In August 2018, China underwent a periodic review by the UN Committee on the Elimination of Racial Discrimination on the country’s implementation of obligations under the International Convention on the Elimination of All Forms of Racial Discrimination (CERD). Among the key topics of the Committee’s inquiry during the interactive dialogue with the Chinese delegation (Day 1, Day 2) was China’s widely-reported detention of more than one million Uyghurs and other ethnic Muslims in the Xinjiang Uyghur Autonomous Region.

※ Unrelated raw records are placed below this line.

Compound & Method & Remark & Change in threshold voltage [V] \\
\hline
a-SiO2/a-HfO2 interface with Eu–Te oxide interlayer (cation ratio 50:50) & ML-DFT (r2SCAN) & a learned potential made the glass; this method failed a lab check; the HfO2 is largely crystalline & -0.588 \\
a-SiO2/a-HfO2 interface with Li–Nb oxide interlayer (cation ratio 75:25) & ML-DFT (r2SCAN) & a learned potential made the glass; this method failed a lab check; the HfO2 is largely crystalline & -0.805 \\
amorphous SiO2/HfO2 with an oxide layer of 50% Mo and 50% Sc & ML-DFT (r2SCAN) & a learned potential made the glass; this method failed a lab check; the HfO2 is largely crystalline & -0.162 \\
a-SiO2/a-HfO2 interface with Tl–Lu oxide interlayer (cation ratio 75:25) & ML-DFT (r2SCAN) & a learned potential made the glass; this method failed a lab check; the HfO2 is largely crystalline & -0.972 \\
amorphous SiO2/HfO2 with an oxide layer of 75% Nb and 25% Gd & ML-DFT (r2SCAN) & a learned potential made the glass; this method failed a lab check; the HfO2 is largely crystalline & -0.186 \\
a-SiO2/a-HfO2 interface with BiO_x interlayer (Bi dose 10.9×10¹⁴ cm⁻²) & ML-DFT (r2SCAN) & a learned potential made the glass; this method failed a lab check; the HfO2 is largely crystalline & -0.719 \\
a-SiO2/a-HfO2 interface with Gd–B oxide interlayer (cation ratio 75:25) & ML-DFT (r2SCAN) & a learned potential made the glass; this method failed a lab check; the HfO2 is largely crystalline & -0.365 \\
a-SiO2/a-HfO2 interface with Sr–Tl oxide interlayer (cation ratio 50:50) & ML-DFT (r2SCAN) & a learned potential made the glass; this method failed a lab check; the HfO2 is largely crystalline & -1.177 \\
a-SiO2/a-HfO2 heterostructure with a ternary oxide interlayer of 50 cation% Tc and 50 cation% Yb at a cation sheet density of 3.6×10¹⁴ cm⁻² & ML-DFT (r2SCAN) & a learned potential made the glass; this method failed a lab check; the HfO2 is largely crystalline & -0.175 \\
a-SiO2/a-HfO2 interface with Nd–Ta oxide interlayer (cation ratio 75:25) & ML-DFT (r2SCAN) & a learned potential made the glass; this method failed a lab check; the HfO2 is largely crystalline & -0.426 \\
a-SiO2/a-HfO2 interface with Nb–La oxide interlayer (cation ratio 75:25) & ML-DFT (r2SCAN) & a learned potential made the glass; this method failed a lab check; the HfO2 is largely crystalline & -0.280 \\
a-SiO2/a-HfO2 heterostructure with a ternary oxide interlayer of 50 cation% La and 50 cation% Ca at a cation sheet density of 10.9×10¹⁴ cm⁻² & ML-DFT (r2SCAN) & a learned potential made the glass; this method failed a lab check; the HfO2 is largely crystalline & -0.800 \\
a-SiO2/a-HfO2 interface with B–Ca oxide interlayer (cation ratio 75:25) & ML-DFT (r2SCAN) & a learned potential made the glass; this method failed a lab check; the HfO2 is largely crystalline & -0.463 \\
a-SiO2/a-HfO2 interface with UO_x interlayer (U dose 10.9×10¹⁴ cm⁻²) & ML-DFT (r2SCAN) & a learned potential made the glass; this method failed a lab check; the HfO2 is largely crystalline & -0.257 \\
a-SiO2/a-HfO2 interface with B–Pr oxide interlayer (cation ratio 75:25) & ML-DFT (r2SCAN) & a learned potential made the glass; this method failed a lab check; the HfO2 is largely crystalline & -0.330 \\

In its Concluding Observations issued in September 2018, the Committee requested China to respond within one year to a number of questions and recommendations the Committee put forth, including those concerning the extralegal detention of Uyghurs and other ethnic minorities in Xinjiang.

The Chinese government provided its follow-up response on October 8, 2019, but in Chinese only. Below is the Chinese original and HRIC’s English translation of the “Chinese Government’s Follow-up Response to the Concluding Observations of the UN Committee on the Elimination of Racial Discrimination.”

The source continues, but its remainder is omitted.